Last month at the World Mobile Congress in Barcelona, industry executives repeated their mantra — “This year will be the year mobile TV takes off” — but it was a familiar refrain and everyone’s getting rather impatient for it to come true.
As a halfway house, mobile phone companies such as 3, Orange, T-Mobile and Vodafone have for several years offered third-generation (3G) services, which include web and video, such as news and sports clips streamed to the handset. Revenue-share deals with broadcasters such as ITV, Channel 4 and Sky also mean mobile users can access streamed, as opposed to downloaded, video loops or clips of selected programming from these channels or even so-called “simulcasts” of services such as CNN and Sky Sports. These “snackable” video services are “fairly popular,” according to mobile analyst Ronan de Renesse at research firm Screen Digest, “though not exactly mass market yet.”

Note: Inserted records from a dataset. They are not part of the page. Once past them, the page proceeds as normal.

Computed values

| crystal | symmetry | system | theory | remark | result |
|---|---|---|---|---|---|
| CrNi₅ | P6̄2m | - | HISS | - | net magnetization 1.24 Bohr magnetons per atom |
| AgSnBi | I4mm | (100) slab, 8.4 Å thick film | r²SCAN | - | workfunction 4.15 eV |
| ordered Zr₀.₅Ti₁.₅CSe | P3m1 | Seᵢ (q = 0) center, 32-atom supercell, elemental reference states | optB88-vdW | doubtful: it includes the strain energy of another functional's geometry | E_f 6.65 eV |
| IrNi₃Se₈ | P3̄m1 | freestanding sheet, layer count 1 | vdW-DF-cx | - | density of electronic states g(E) within roughly 0.2 eV on either side of the Fermi level 0.555 states/eV per atom |
| WPd4 | I4/m | (001) surface, 5.7 Å film | r²SCAN | - | workfunction 4.62 eV |
| Ti2RuNi2Al5 | P4/mmm | - | MACE-MPA-0 (machine-learned potential) | - | single-crystal elastic constant C44 109.2 GPa; Poisson's ratio from the Hill-averaged bulk and shear moduli 0.267; aggregate compressional wave velocity VP 6.927 km s⁻¹; transverse elastic wave velocity in the polycrystal 3.903 km s⁻¹; ΘD (elastic) 534.9 K |
| B11 TiAu | - | Co_Ti center, on 1 of 16 sublattice sites | r²SCAN | - | density of electronic states g(E) within roughly 0.4 eV on either side of the Fermi level 0.592 states/eV per atom; spin polarization near EF 2.90 %; total spin moment ms of the cell 3.088 μ_B; highest spin magnetic moment among all atomic sites 1.950 μ_B |
| MgBi₂ | C2/m | - | r²SCAN | - | atomic volume 29.1 A^3/atom |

First-principles data

Q: What does r2SCAN+rVV10 give for CaSbSe$_{2}$I [C2/m]?
A: The magnetic moment per atom is 0.00 μB/atom.

Q: What does r2SCAN give for CaBN [I4/mmm]?
A: The magnetic moment per atom is 0.00 μB/atom.

Q: What does r2SCAN give for AgS (silver sulfide) [R3m]?
A: The calculated band gap is 1.41 eV.

Task: estimate the r2SCAN, from the optical spectrum result for LiMgPt$_{2}$Sb$_{2}$ (lithium magnesium platinum antimonide) [I$\bar{4}$2d].
Answer: conduction-electron plasma energy 6.24 eV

How popular is often hard to tell, however, says Ben Lister, mobile business development manager at Channel 4.
“Our mobile TV loop has grown from 20 minutes, refreshed every day, to about an hour, comprising the best of Big Brother, Skins and comedies like The IT Crowd. But the technology doesn’t allow us to track how each programme in that loop is rating. The audiences for mobile TV need to be far more measurable, and in 2008 we’d like to see this improve so we can commission the right content and sell ads round it.”
Sporty content
Though unable to give precise ratings for programmes on the 40-plus TV channels streamed via Vodafone Live, the operator’s head of content, Mike Eaton, says some metrics are available, giving some surprising results. “Usage spikes after lunch, during commuter time and late night, possibly due to the pub effect. “Sport is the biggest category, and people do watch live football games on mobile. Cricket is surprisingly popular, with people dipping in and out during the middle of the night to catch up with overseas matches,” he says.

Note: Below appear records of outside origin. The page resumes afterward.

Compound; Symmetry; System; Method; Wavenumber of the lowest-lying optical phonon at the Brillouin zone centre (negative if imaginary) [cm⁻¹]
SnSi7; P-43m, cubic; -; PET-OMAD-S (machine-learned potential); 82.78
Au3CuNi2Sn2; Amm2, orthorhombic; -; PET-OMat-S (machine-learned potential); 43.04
SiGe3; P-4m2, tetragonal; +2.4% (001) biaxial strain; DFT (LDA); 90.83
lanthanum orthotantalate (LaTaO4); P2/c, monoclinic; +1% axial strain in the [001] direction; DFT (PBEsol); 102.3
First-principles data

Formula	Symmetry	Method	Remark	K$_{0}$ [GPa]
Co$_{3}$Ag$_{2}$Al	C2/m, monoclinic	EAM (force field)	-	141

Talk about sport and questions over rights soon arise, and BSkyB’s head of mobile, Tim Satchell, acknowledges the three Sky Sports channels went mobile relatively late, given the rights clearances required. “They joined Vodafone, Orange and T-Mobile only last summer but are now the most popular mobile channels in the UK,” he says. “Our new on-demand service, 24/7 Football, launched last August and subscriber numbers are in six figures.”
Rights issues also affect non-sport channels on mobile and often determine what shows are included in the loops. “Around 35% of Channel 4’s schedule is acquired programming, but we don’t have the mobile rights to our best US shows,” says Lister.
“Broadcasters didn’t envisage mobile TV until relatively recently, so they had to do a lot of work clearing the rights for mobile, but blank screens are rare these days,” says Vodafone’s Eaton.
Programme rights
The issue of retaining mobile rights to programming is front of mind for traditional TV broadcasters, given independent suppliers are now guaranteed them by law.
Rights issues aside, the mass uptake of mobile TV is hindered by the fact that 3G technology can only support so many video streams at one time. “If more than 100,000 people watched the Channel 4 loop on Vodafone, their network would suffer tremendously,” says Lister.
However, “its failure hasn’t made the market more pessimistic about mobile TV since the reasons it failed were very specific,” says de Renesse.